OC Tyler Linderbaum, Iowa*

6’3” – 290 lbs.

Background:

Converted from the defensive line to center before the 2019 season, starting all thirteen games at the pivot. Reprised that role in each of the following two seasons, winning the Rimington Trophy as a junior before declaring for the draft.

Positives:

Highly decorated three-year starter for one of college football’s premier offensive line schools. Reads the defense well pre-snap. Positioning is excellent. Has impressive short-area quickness to cross a defender’s face, chip and climb, or get out in space and lead the way; can often be seen downfield looking for blocks. Explodes out of the snap low, consistently winning the leverage battle. Very good hand placement and reset, with what looks like solid grip strength. Keeps his feet churning after contact to generate push. Seals consistently when blocking on angles. Works hard to sustain blocks and stay glued through the whistle. Functional strength is better than anticipated because of his polished technique. Aggressive to finish when he’s in position to do so. Out of his stance quickly post-snap. Nice knee-bend in pass protection. Drops a pretty early anchor. Keeps his head on a swivel and has the lateral quickness to mirror. Doesn’t pass up opportunities to deliver a blow as a help blocker.

Negatives:

Size, length, and bulk appear closer to adequate, and length could be below-average; might not excite inline/power-based blocking schemes as much as zone schemes. Can play a little bit outside his frame at times, falling off of blocks at the second level. Minor tendency to lower his head into contact in the run game. More experienced in the run game at this point. Saw him fail to recognize an A-gap blitz during the Penn St. game. High snap vs. Indiana.

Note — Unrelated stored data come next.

Simulation summary

* MoNb₂Zn in P4/mmm, #123: DFT-LDA DOS within ~0.4 eV of EF 0.601 states/eV per atom
* S₉SeSn₄Ti in Cm, #8, 2D sheet, 1 layer thick: HSE06+D3(BJ) (remark: doubtful: differences from other cells or methods may come from unequal k-meshes, smearings or other settings) calculated bandgap 1.18 eV
* FGaS, neutral Ga vacancy in a sheet, 48-atom simulation cell: r2SCAN+D3(BJ) (remark: doubtful) ionization potential 7.15 eV
* K₂PtSb₂ in Cmcm, #63, (100) facet, 13.8-Å-thick slab: DFT (PBEsol) E_surf 0.20 J/m^2
* FeNi₃Pd₂Pt₂ in P2/m, #10: rMS-RPBEl (remark: doubtful: it includes the strain energy of another functional's geometry) formation energy -0.10 eV per atom
* ScCuIn in P63/mmc, Nb substituting for Sc, 1 in 12: DFT-LDA DOS within ~0.4 eV of EF 0.654 states/eV per atom
* Au₁₈HfMn₂Ta₃ in I4mm, #107: DFT (PBEsol) average volume per atom 17.2 Å3/atom
* Br₂Pb₃S₂ in C2/m, #12, (110) facet, 8.0-Å-thick slab: r2SCAN meta-GGA ionization potential 5.79 eV
* FO₃SeY in P2₁/c, #14, (001) facet, 7.0-Å-thick slab: vdW-DF3-opt2 ionization potential 6.77 eV
* CdCsO₄TiTl in I4̄, #82: HSE06 hybrid DFT median of the optical transition energies 8.469 eV
* Bi₂Ge₂S₅ in P3̄m1, #164, 2D sheet, 1 layer thick: HSE06 hybrid DFT ionization potential 6.16 eV
* Nb₂S₈TaW in Imm2, #44: optB88-vdW DOS within ~0.4 eV of EF 0.565 states/eV per atom
* Ca6SeTe5 in C2/m: PET-MAD-S 1.6+D3(BJ) (machine-learned potential) bulk modulus 43 GPa
* Cr₂Pd₉Sc in P4/mmm, #123, neutral Pd vacancy (site 1 of 4), 48-atom cell, chemical potentials of the pure elements: MACE-MPA-0 (machine-learned potential) (remark: not the ground state) E_form 1.50 eV
* Pt₅SbSr in P1̄, #2: DFT (PBEsol) DOS within ~0.4 eV of EF 0.622 states/eV per atom
* europium hydride bromide in P4/nmm, #129, (100) facet, 4.1-Å-thick slab: DFT (PBEsol) magnetization M 2.33 μ_B/atom
* FePt₃V₂ in Cmmm, #65, (010) facet, 17.0-Å-thick slab: r2SCAN+rVV10 (remark: not the ground state; doubtful: the cells may be in different spin or electronic states, so their differences needn't come from the stated change) E_vac − EF 4.76 eV
* InMg₈ in I4/mmm, #139, neutral Mg vacancy (next to 2 In and 10 Mg), 27-atom simulation cell: r2SCAN+D3(BJ) DOS within ~0.4 eV of EF 0.396 states/eV per atom
* Au₄Ga₃La₂Si in C222, #21, Cu incorporated on the Au sublattice (site 1 of 3), substituted fraction x = 1/12: r2SCAN meta-GGA DOS within ~0.4 eV of EF 0.468 states/eV per atom
* MgSc4ZnO8 in R3m, In substituting for Zn, 1 in 4: HSE06 hybrid DFT (remark: doubtful: it includes the strain energy of another functional's geometry) substitution energy E_sub 1.96 eV
* Au₆CuIn₂ in P4₂/mnm, #136, (001) facet, 8.0-Å-thick slab: r2SCAN meta-GGA mean nearest-neighbor separation 2.714 Å, film thickness (nucleus to nucleus) 7.118 Å, minimum nearest-neighbour distance 2.576 Å
* C₄Mo₃NbTi₄ in R3m, #160: r2SCAN meta-GGA DOS within ~0.4 eV of EF 0.754 states/eV per atom
* Y4HfN5 in I4/m: PET-OMAD-S (machine-learned potential) (remark: without LO-TO splitting) highest Γ-point phonon frequency 518 cm-1
* CoGaZr₄ in P4/mcc, #124, (101) facet, 6.2-Å-thick slab: vdW-DF3-opt1 (remark: doubtful: it includes the strain energy of another functional's geometry) E_surf 1.88 J/m^2
* Se₂Te₃Zn₅ in Imm2, #44, (100) facet, 4.2-Å-thick slab: DFT (PBEsol) calculated minimum direct energy gap 2.427 eV
* Ge₄Ir₃La₂Rh in P4̄m2, #115, neutral H interstitial defect, 30-atom simulation cell: rev-vdW-DF2 DOS within ~0.4 eV of EF 0.547 states/eV per atom
* Al₂AsB₂N₃ in Cm, #8, (010) facet, 4.0-Å-thick slab: HSE06 hybrid DFT (remark: doubtful: a label or description may not fit the structure that was computed) ionization potential 5.04 eV
* Ag8Al in I4/mmm: PBEsol+D3(BJ) DOS within ~0.4 eV of EF 0.282 states/eV per atom
* Ni₄Si₄Ti₃ in C2/m, #12, Hf incorporated on the Ti sublattice (6-fold site), substituted fraction x = 1/9: r2SCAN meta-GGA calculated E_gap (HOMO-LUMO) 0.000 eV
* BaMgPdZn in R3m, #160, Cd incorporated on the Mg sublattice, substituted fraction x = 1/8: r2SCAN+D3(BJ) substitution energy E_sub -0.02 eV
* AgAl₄CoNi₂ in P4/mmm, #123: r2SCAN meta-GGA a-axis lattice constant 5.883 Å, unit-cell parameter c 2.946 Å
* Co₄RuZr₅ in P4/mmm, #123, (101) facet, 9.3-Å-thick slab: r2SCAN+rVV10 (remark: doubtful: it includes the strain energy of another functional's geometry) E_surf 2.67 J/m^2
First-principles data

Crystal & Space group & Case & Method & Remark & Result \\
\hline
tetragonal Ti2TaGe2 & P4/mbm, No. 127 & neutral Ti-site vacancy (V(Ti)), 30-atom supercell & LAK & - & density of states within about 0.4 eV of the Fermi level 0.492 states/eV per atom \\
tetragonal PdIn6 & P4/mmm, No. 123 & neutral In-site vacancy (V(In)) (site 1 of 3), 28-atom supercell & AM05 & - & density of states within about 0.4 eV of the Fermi level 0.452 states/eV per atom \\
HfIrAl2 & Cmcm & Ni substituting for Ir, 1 in 8 & DFT-PBEsol & - & density of states within about 0.4 eV of the Fermi level 0.433 states/eV per atom \\
rhombohedral In3S & R-3m, No. 166 & - & DFT-PBEsol & - & density of states within about 0.4 eV of the Fermi level 0.362 states/eV per atom \\
Pt6NbAl8 & Cm & middle pair & HSE03 & - & density of states within about 0.4 eV of the Fermi level 0.230 states/eV per atom \\
Ta4CN & C2/m & - & DFT-r2SCAN & - & density of states within about 0.4 eV of the Fermi level 0.361 states/eV per atom \\
rhombohedral Ta3Ru4Al & R-3m, No. 166 & - & DFT-HSE06 & - & density of states within about 0.4 eV of the Fermi level 0.559 states/eV per atom \\
rhombohedral Hf2WTiC4 & R3m, No. 160 & Se at the C position (Se(C)) (next to 3 Hf and 3 W), substitution level 1/16 & DFT-HSE06 & - & density of states within about 0.4 eV of the Fermi level 0.177 states/eV per atom \\
trigonal Ag7Cu2 & P-3m1, No. 164 & - & TM & - & density of states within about 0.4 eV of the Fermi level 0.279 states/eV per atom \\
trigonal La6NiSn2 & P31m, No. 157 & neutral Sn-site vacancy (V(Sn)), 27-atom supercell & DFT-PBEsol & - & density of states within about 0.4 eV of the Fermi level 1.245 states/eV per atom \\
cubic Mg2YAu & F-43m, No. 216 & Ca at the Y position (Ca(Y)), substitution level 1/8 & DFT-r2SCAN & doubtful: the k-mesh, or the interpolation on it, may be too coarse & density of states within about 0.4 eV of the Fermi level 0.480 states/eV per atom \\
Zr5Ti2N7 & I4/mmm & Ta substituting for Zr (site 2 of 3), 20% Ta & DFT (LDA) & - & density of states within about 0.4 eV of the Fermi level 0.397 states/eV per atom \\
rhombohedral CoPd5 & R32, No. 155 & - & DFT-PBEsol & - & density of states within about 0.4 eV of the Fermi level 1.414 states/eV per atom; spin polarisation near the Fermi level -47.59 %; largest spin moment on one atom 2.203 μB \\
cubic TiCoNiGa & F-43m, No. 216 & Hf at the Ti position (Hf(Ti)), substitution level 1/8 & DFT-PBEsol & - & density of states within about 0.4 eV of the Fermi level 0.874 states/eV per atom; spin polarisation near the Fermi level -1.75 %; net spin moment of the cell 1.318 μB; largest spin moment on one atom 0.181 μB \\
BaIr8P4 & I4/m & - & DFT-PBEsol & - & density of states within about 0.4 eV of the Fermi level 0.411 states/eV per atom; shear modulus (Hill average) 88.18 GPa; Young's modulus (Hill average) 234.3 GPa; elastic constant C11 344.5 GPa; elastic constant C12 185.3 GPa; elastic constant C13 175.3 GPa \\
Sn5Ge8C & Cm & neutral Ge vacancy (site 3 of 8), 42-atom cell & DFT-PBEsol & - & density of states within about 0.4 eV of the Fermi level 0.215 states/eV per atom \\
cubic Li2PdSb & F-43m, No. 216 & neutral Pd-site vacancy (V(Pd)), 32-atom supercell & DFT-r2SCAN & - & density of states within about 0.4 eV of the Fermi level 0.318 states/eV per atom \\
rhombohedral PtPd3Al3Ge & R3, No. 146 & neutral O interstitial (O(i)), 32-atom supercell & TM & - & density of states within about 0.4 eV of the Fermi level 0.195 states/eV per atom \\
trigonal Pd6Ge2S & P31m, No. 157 & neutral Pd-site vacancy (V(Pd)) (4-fold site), 27-atom supercell & r2SCAN+SOC & - & density of states within about 0.4 eV of the Fermi level 0.390 states/eV per atom \\
monoclinic Co3SiGe3 & Cm, No. 8 & - & DFT-HSE06 & - & density of states within about 0.4 eV of the Fermi level 0.455 states/eV per atom \\
trigonal Fe2Si3 & P-3m1, No. 164 & - & rev-vdW-DF2 & - & density of states within about 0.4 eV of the Fermi level 0.625 states/eV per atom \\
tetragonal Y2Pd3ZnSi4 & P-4m2, No. 115 & Co at the Pd position (Co(Pd)) (4-fold site), substitution level 1/12 & DFT-HSE06 & - & density of states within about 0.4 eV of the Fermi level 0.288 states/eV per atom \\
V8Ga2C3N3 & P-3m1 & - & r2SCAN+D3(BJ)-ATM & - & density of states within about 0.4 eV of the Fermi level 0.603 states/eV per atom \\
rhombohedral Ca3Ta3WN8 & R-3m, No. 166 & C at the N position (C(N)) (6-fold site), substitution level 1/16 & DFT-PBEsol & - & density of states within about 0.4 eV of the Fermi level 0.339 states/eV per atom \\
monoclinic AgAu3Sn & C2/c, No. 15 & neutral Ag-site vacancy (V(Ag)), 30-atom supercell & SG4 & - & density of states within about 0.4 eV of the Fermi level 0.300 states/eV per atom \\
cubic Ta3Ni & Pm-3n, No. 223 & - & DFT-HSE06 & - & density of states within about 0.4 eV of the Fermi level 0.774 states/eV per atom \\
Ti5Ru6Al & Immm & - & optB88-vdW & - & density of states within about 0.4 eV of the Fermi level 0.330 states/eV per atom \\
orthorhombic CsFe2SbP & Cmcm, No. 63 & - & WC & - & density of states within about 0.4 eV of the Fermi level 0.834 states/eV per atom; spin polarisation near the Fermi level -58.55 %; largest spin moment on one atom 0.791 μB \\
NiAs-type AuSn & - & Cu at the Au position (Cu(Au)), substitution level 1/16 & HSEsol & - & density of states within about 0.4 eV of the Fermi level 0.289 states/eV per atom \\
rhombohedral Au2GeSb & R-3m, No. 166 & neutral Au-site vacancy (V(Au)), 28-atom supercell & DFT-PBEsol & - & density of states within about 0.4 eV of the Fermi level 0.425 states/eV per atom \\
orthorhombic PtPdAg14 & Amm2, No. 38 & neutral Ag-site vacancy (V(Ag)) (site 5 of 7), 32-atom supercell & DFT-HSE06 & - & density of states within about 0.4 eV of the Fermi level 0.255 states/eV per atom \\
orthorhombic Li4AgCu & Amm2, No. 38 & - & DFT-HSE06 & - & density of states within about 0.4 eV of the Fermi level 0.292 states/eV per atom \\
First-principles data

Crystal  Symmetry  System  observed  Theory  Remark  Result
EuGe2-type SrGe$_{2}$  -  -  a = 4.104, c = 5.165 Å (experimental value quoted from Evers et al.)  rev-vdW-DF2  -  lattice constant a 4.144 angstrom; c 5.115 angstrom
cubic double perovskite Sr$_{2}$AlNbO$_{6}$  -  -  -  r2SCAN+D3  -  calculated direct gap E$_{g}$^dir 3.51 eV
monoclinic Li$_{3}$NiCoMnO$_{6}$  C2  -  -  PBE+U  -  lattice constant a 5.024 angstrom; unit-cell edge length b 8.702 angstrom; c 5.075 angstrom; interaxial angle β 109.35 deg
cubic ZrO2  Fm-3m  -  ZrO2 (phase not stated): formation enthalpy = -1100.8 kJ/mol (298 K)  r2SCAN+D4  -  enthalpy of formation -3.75 eV per atom
orthorhombic Sr$_{2}$(VO)$_{3}$(SeO$_{3}$)$_{5}$  Pnma  -  volume = 14.57 Å³/atom (293 K, diffraction)  revPBE  it relaxed far from the starting structure  volume per atom 16.4 Å³/atom
rutile FeF2  P42/mnm  -  bulk modulus = 100 GPa (rutile, single crystal, 298 K, isothermal, K' fixed at 4.65, X-ray diffraction compression)  r2SCANh  -  bulk modulus 113 GPa
tetragonal NiTa$_{2}$O$_{6}$  P4$_{2}$/mnm  -  a = 4.71, c = 9.12 Å (tetragonal, FeTa2O6 type)  vdW-DF-cx  -  lattice constant a 4.733 angstrom; c 9.041 angstrom
bixbyite In$_{2}$O$_{3}$  Ia$\bar{3}$  -  cohesive energy = 4.461 eV per atom (cubic, atomization energy at 0 K)  DFT (r2SCAN)  -  E$_{coh}$ 4.51 eV per atom
cubic Tm$_{2}$S$_{3}$  Ia$\bar{3}$  -  Tm2S3 (cubic): band gap = 2.43 eV  HSE06+D3  4f levels left out  calculated band gap E$_{g}$ 3.08 eV
hcp Tm  P6$_{3}$/mmc  -  shear modulus = 30.4 GPa, Young's modulus = 74 GPa (CRC handbook value), Poisson's ratio = 0.217 (hcp), C11 = 92.5 GPa (ultrasonic velocities at room temperature), C12 = 33.5 GPa (ultrasonic velocities at room temperature)  DFT (PBE)  -  isotropic shear modulus 30.7 GPa; E$_{iso}$ 75.3 GPa; orientation-averaged Poisson's ratio 0.224; elastic stiffness constant C$_{11}$ 87.0 GPa; elastic stiffness constant C$_{12}$ 27.4 GPa; elastic stiffness constant C$_{13}$ 22.4 GPa
wolframite-type MgWO$_{4}$  -  -  -  rev-vdW-DF2  -  elastic stiffness constant C$_{33}$ 278 GPa; elastic stiffness constant C$_{44}$ 75.1 GPa; elastic stiffness constant C$_{66}$ 44.5 GPa
β-Na$_{2}$S$_{2}$  -  -  Na2S2 (R-3m): volume = 26.23 Å³/atom (diffraction)  r2SCAN0  -  volume per atom 21.9 Å³/atom
B33 HfPt  Cmcm  -  HfPt (Pm-3m): volume = 16.85 Å³/atom (diffraction)  AM05  -  volume per atom 18.2 Å³/atom
orthorhombic Fe$_{7}$C$_{3}$  Pnma  -  volume = 9.31 Å³/atom (diffraction)  r2SCANh  -  volume per atom 9.3 Å³/atom
palladosilicide (Pd$_{2}$Si)  -  -  Debye temperature = 337 K (calorimetric, low-temperature specific heat)  r2SCAN+rVV10  -  longitudinal wave velocity v$_{l}$ 5.37 km s⁻¹; shear sound velocity 2.44 km s⁻¹; Debye temperature T$_{D}$ 331 K
ZnB₁₂O₁₄(OH)₁₀  P2₁/c, monoclinic  on the r2SCAN+rVV10 structure  -  B3LYP  -  calculated band gap E$_{g}$ 8.18 eV
L21 Co$_{2}$TiGa  -  -  a = 5.848 Å (L2_1)  optB86b-vdW  -  lattice constant a 5.789 angstrom
xenotime YPO$_{4}$  I4$_{1}$/amd  -  -  MS2  -  enthalpy of formation -3.14 eV per atom
YAlO$_{3}$ perovskite  -  -  formation enthalpy = -1813.4 kJ/mol (perovskite, 298 K)  optB86b-vdW  -  enthalpy of formation -3.57 eV per atom
double perovskite Ba$_{2}$YbTaO$_{6}$  -  -  volume = 14.77 Å³/atom (diffraction)  DFT (PBE)  -  volume per atom 15.2 Å³/atom
clinopyroxene LiCrGe$_{2}$O$_{6}$  P2$_{1}$/c  -  -  DFT (r2SCAN)  -  elastic stiffness constant C$_{33}$ 172 GPa; elastic stiffness constant C$_{44}$ 62.8 GPa; elastic stiffness constant C$_{66}$ 72.6 GPa
monoclinic KZn₄(BO₃)₃  P2/c, monoclinic  -  -  DFT (r2SCAN)  -  lattice constant a 6.886 angstrom; unit-cell edge length b 4.994 angstrom; c 12.548 angstrom; interaxial angle β 93.02 deg
triclinic La$_{4}$Cu$_{6}$MnS$_{10}$  P$\bar{1}$  -  -  optB86b-vdW  -  magnetization M 0.24 μB per atom
L21 Mn$_{2}$VAl  -  -  -  r2SCANh  -  volume per atom 14.5 Å³/atom
alpha-NiS  -  -  ordered moment = 1.5 μB (B8 (NiAs type), for Ni, at 0 K)  PBE+D3  D3 may have made this false  site-resolved spin magnetic moment of Ni 0.00 Bohr magnetons
orthorhombic In$_{2}$Te$_{3}$  Imm2  on the r2SCAN+rVV10 structure  In2Te3 (α, F-43m): band gap = 1.1 eV (298 K)  G0W0 from r2SCAN, plus r2SCAN's shift by spin-orbit coupling  -  calculated band gap E$_{g}$ 1.09 eV
rhombohedral B$_{6}$P  R$\bar{3}$m  -  -  hybrid DFT (HSE06)  -  volume per atom 8.6 Å³/atom
cubic Y$_{3}$Fe$_{5}$O$_{12}$  Ia$\bar{3}$d  -  shear modulus = 78.1 GPa (garnet, 296 K, Hill average of single-crystal stiffnesses), Young's modulus = 200 GPa (microwave ferrite substrate), Poisson's ratio = 0.295 (garnet, 298 K, Hill average of single-crystal stiffnesses), C11 = 268 GPa (garnet, 298 K), C12 = 110.6 GPa (garnet, 298 K)  BLYP  -  isotropic shear modulus 64.3 GPa; E$_{iso}$ 167 GPa; orientation-averaged Poisson's ratio 0.297; elastic stiffness constant C$_{11}$ 220 GPa; elastic stiffness constant C$_{12}$ 95.7 GPa; elastic stiffness constant C$_{13}$ 95.7 GPa
orthorhombic MoBr$_{3}$  Pmmn  -  -  LAK  in its own antiferromagnetic order  magnetization M 0.00 μB per atom
LuAg2  I4/mmm  -  -  vdW-DF2  -  enthalpy of formation -0.33 eV per atom
orthorhombic SrBi$_{2}$Nb$_{2}$O$_{9}$  Cmc2$_{1}$  -  -  DFT-LDA  -  highest vibrational frequency at Γ including longitudinal-transverse optical splitting 890 cm^-1
Ca5(BO3)3F  Cm  on the r2SCAN structure  -  DD-RSH-CAM  -  calculated band gap E$_{g}$ 8.36 eV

Looks like he only played center in college, so might have somewhat of an adjustment period if teams view him as a guard conversion candidate.

Summary:

One of the more straightforward evaluations in this year’s class as a three-year starter from a well-respected program, offering polished technique, an advanced understanding of the game, high-end athleticism to execute zone-blocking concepts, and underrated functional strength, but who may lack the size and length some teams may prefer. Has the look of someone who should be able to come in and start as a rookie, and consequently will probably come off the board in the first round as a plug-and-play pivot in a zone scheme.